Don’t You Dare Read This, Mrs. Dunphrey: Frequently Asked Questions

Note: My answers may contain some spoilers for the book—please don’t read this if you haven’t finished the book!

How did you get the idea for this book?
Several years ago when I was working as a reporter for a newspaper in Indianapolis, I worked on a series of stories about how the state of Indiana helped—or didn’t help—kids in need. This was a large series involving several reporters; my part of the series was to look at the child welfare system set up to intervene when kids were abused or neglected. As part of my reporting, I interviewed several teenagers who had become wards of the state because their parents were unable or unwilling or just too messed up to take care of them themselves. The stories these kids told me were heart-breaking, and they haunted me for a long time afterward.

I tend to turn things that bother me into fiction, so even as I was writing the “true” stories for the newspaper, I started imagining a fictional teenager, Tish, who wasn’t exactly like any of the real kids I interviewed, but who had a similarly troubled life. I wrote the first version of Tish’s tale as a short story with a really stupid title—I think it was called something like, “The Big-haired Girl Crochets.”

Later on, I left newspaper reporting and taught briefly at a community college. Like Mrs. Dunphrey, I required my students to keep regular journals, but told them that they could mark passages that they wanted to keep private, and I would only check to make sure that they were writing. I was stunned when many of my students wrote about very private matters—suicide, unwanted pregnancy, abortion, mental illness—and yet didn’t mark those entries, “Don’t read.” I realized that, for some of my students, the journals became their only way to make a cry for help. I did everything I could for these students, but felt very frustrated that in most cases, all I could do was refer them to someone else. This also haunted me.

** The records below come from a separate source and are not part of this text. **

Relaxed structures: BaNiO3

In BaNiO3, one Ba atom in 6 was replaced by Ca or Sc. All runs used one cell of 30 atoms, in which the atoms and the lattice relaxed.

Ca substituting for Ba in BaNiO3 (P63mc), 1 in 6, relaxed in PBEsol:
{"group": "R3", "cell": {"a": 9.573, "c": 14.397}, "sites": [["Ba", "3a", 0, 0, 0.6593], ["Ba", "3a", 0, 0, 0.9929], ["Ba", "9b", 0.0018, 0.3384, 0.1563], ["Ca", "3a", 0, 0, 0.2968], ["Ni", "9b", 0.0069, 0.6679, 0.9234], ["Ni", "9b", 0.0074, 0.6712, 0.0901], ["O", "9b", 0.0017, 0.8224, 0.1731], ["O", "9b", 0.0022, 0.8134, 0.839], ["O", "9b", 0.0143, 0.5246, 0.008], ["O", "9b", 0.1437, 0.8083, 0.6729], ["O", "9b", 0.1507, 0.6715, 0.1776], ["O", "9b", 0.1601, 0.8167, 0.0059]]}

Ca substituting for Ba in BaNiO3 (P63mc), 1 in 6, relaxed in r2SCAN (doubtful):
{"group": "R3", "cell": {"a": 9.676, "c": 14.358}, "sites": [["Ba", "3a", 0, 0, 0.3302], ["Ba", "3a", 0, 0, 0.6643], ["Ba", "9b", 0.0021, 0.3393, 0.8273], ["Ca", "3a", 0, 0, 0.9652], ["Ni", "9b", 0.0072, 0.6679, 0.5892], ["Ni", "9b", 0.0076, 0.6715, 0.7558], ["O", "9b", 0.002, 0.8217, 0.8388], ["O", "9b", 0.0026, 0.8119, 0.5045], ["O", "9b", 0.0143, 0.5259, 0.6739], ["O", "9b", 0.1421, 0.8066, 0.3384], ["O", "9b", 0.1494, 0.672, 0.8433], ["O", "9b", 0.1591, 0.8156, 0.6715]]}

Ca substituting for Ba in BaNiO3 (P63mc), 1 in 6, relaxed in r2SCANh (doubtful):
{"group": "R3", "cell": {"a": 9.662, "c": 14.293}, "sites": [["Ba", "3a", 0, 0, 0.3303], ["Ba", "3a", 0, 0, 0.6644], ["Ba", "9b", 0.0021, 0.3394, 0.8275], ["Ca", "3a", 0, 0, 0.9651], ["Ni", "9b", 0.0071, 0.6679, 0.5891], ["Ni", "9b", 0.0074, 0.6715, 0.7557], ["O", "9b", 0.002, 0.8209, 0.8388], ["O", "9b", 0.0027, 0.8113, 0.5044], ["O", "9b", 0.0137, 0.5264, 0.674], ["O", "9b", 0.1416, 0.806, 0.3383], ["O", "9b", 0.1486, 0.672, 0.8432], ["O", "9b", 0.158, 0.8149, 0.6716]]}

Ca substituting for Ba in BaNiO3 (P63mc), 1 in 6, relaxed in HSE06:
{"group": "R3", "cell": {"a": 9.684, "c": 14.363}, "sites": [["Ba", "3a", 0, 0, 0.6594], ["Ba", "3a", 0, 0, 0.9933], ["Ba", "9b", 0.0025, 0.3398, 0.1566], ["Ca", "3a", 0, 0, 0.294], ["Ni", "9b", 0.0067, 0.6717, 0.09], ["Ni", "9b", 0.0068, 0.6681, 0.9234], ["O", "9b", 0.0017, 0.8198, 0.1736], ["O", "9b", 0.0028, 0.8105, 0.8389], ["O", "9b", 0.0125, 0.5275, 0.0085], ["O", "9b", 0.1413, 0.8056, 0.6726], ["O", "9b", 0.1473, 0.6721, 0.1773], ["O", "9b", 0.1557, 0.8144, 0.0061]]}

Sc substituting for Ba in BaNiO3 (P63mc), 1 in 6, spin-polarized, relaxed in PBEsol (doubtful: the result may have an error that comes from the set-up or the analysis):
{"group": "R3", "cell": {"a": 9.558, "c": 14.494}, "sites": [["Ba", "3a", 0, 0, 0.6563], ["Ba", "3a", 0, 0, 0.9854], ["Ba", "9b", 0.0038, 0.345, 0.1522], ["Ni", "9b", 0.0083, 0.6738, 0.0914], ["Ni", "9b", 0.0108, 0.67, 0.9255], ["O", "9b", 0.0054, 0.8136, 0.84], ["O", "9b", 0.0214, 0.5283, 0.0087], ["O", "9b", 0.1418, 0.8071, 0.6727], ["O", "9b", 0.1502, 0.6769, 0.1803], ["O", "9b", 0.1606, 0.8212, 0.0077], ["O", "9b", 0.1673, 0.1658, 0.1813], ["Sc", "3a", 0, 0, 0.2663]]}

Sc substituting for Ba in BaNiO3 (P63mc), 1 in 6, spin-polarized, relaxed in r2SCAN (doubtful):
{"group": "R3", "cell": {"a": 9.668, "c": 14.467}, "sites": [["Ba", "3a", 0, 0, 0.6597], ["Ba", "3a", 0, 0, 0.9882], ["Ba", "9b", 0.0045, 0.3465, 0.1555], ["Ni", "9b", 0.0082, 0.6741, 0.0907], ["Ni", "9b", 0.0117, 0.6701, 0.925], ["O", "9b", 0.0067, 0.8126, 0.8394], ["O", "9b", 0.0204, 0.5289, 0.0082], ["O", "9b", 0.1402, 0.8051, 0.6715], ["O", "9b", 0.1485, 0.6776, 0.1798], ["O", "9b", 0.1594, 0.82, 0.0072], ["O", "9b", 0.1674, 0.1659, 0.1811], ["Sc", "3a", 0, 0, 0.2649]]}

Sc substituting for Ba in BaNiO3 (P63mc), 1 in 6, spin-polarized, relaxed in r2SCANh (doubtful):
{"group": "R3", "cell": {"a": 9.651, "c": 14.421}, "sites": [["Ba", "3a", 0, 0, 0.6594], ["Ba", "3a", 0, 0, 0.9881], ["Ba", "9b", 0.0044, 0.3467, 0.1556], ["Ni", "9b", 0.0083, 0.6742, 0.0906], ["Ni", "9b", 0.0118, 0.6696, 0.925], ["O", "9b", 0.0001, 0.833, 0.1813], ["O", "9b", 0.0073, 0.8118, 0.8397], ["O", "9b", 0.0199, 0.5289, 0.0081], ["O", "9b", 0.1393, 0.804, 0.6714], ["O", "9b", 0.1479, 0.6775, 0.1798], ["O", "9b", 0.1592, 0.8191, 0.0069], ["Sc", "3a", 0, 0, 0.2649]]}

Sc substituting for Ba in BaNiO3 (P63mc), 1 in 6, spin-polarized, relaxed in HSE06 (doubtful: the result may have an error that comes from the set-up or the analysis):
{"group": "R3", "cell": {"a": 9.68, "c": 14.522}, "sites": [["Ba", "3a", 0, 0, 0.3207], ["Ba", "3a", 0, 0, 0.6504], ["Ba", "9b", 0.0048, 0.3473, 0.8183], ["Ni", "9b", 0.0006, 0.6599, 0.4247], ["Ni", "9b", 0.0114, 0.6696, 0.5927], ["O", "9b", 0.0078, 0.8111, 0.5078], ["O", "9b", 0.0181, 0.5292, 0.6757], ["O", "9b", 0.1385, 0.8041, 0.3387], ["O", "9b", 0.1466, 0.6782, 0.8469], ["O", "9b", 0.1557, 0.8182, 0.6749], ["O", "9b", 0.166, 0.6674, 0.5162], ["Sc", "3a", 0, 0, 0.9289]]}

Eventually I began wondering what kind of journal Tish would keep if she was forced to keep one for school. The title, “Don’t You Dare Read This, Mrs. Dunphrey” jumped into my mind. (Much better than “The Big-Haired Girl Crochets,” right?)

Is the story based on anything in your real life?
I feel very lucky that I did not have a childhood like Tish’s.  My parents actually like it a lot when I emphasize that they are nothing like Tish’s parents.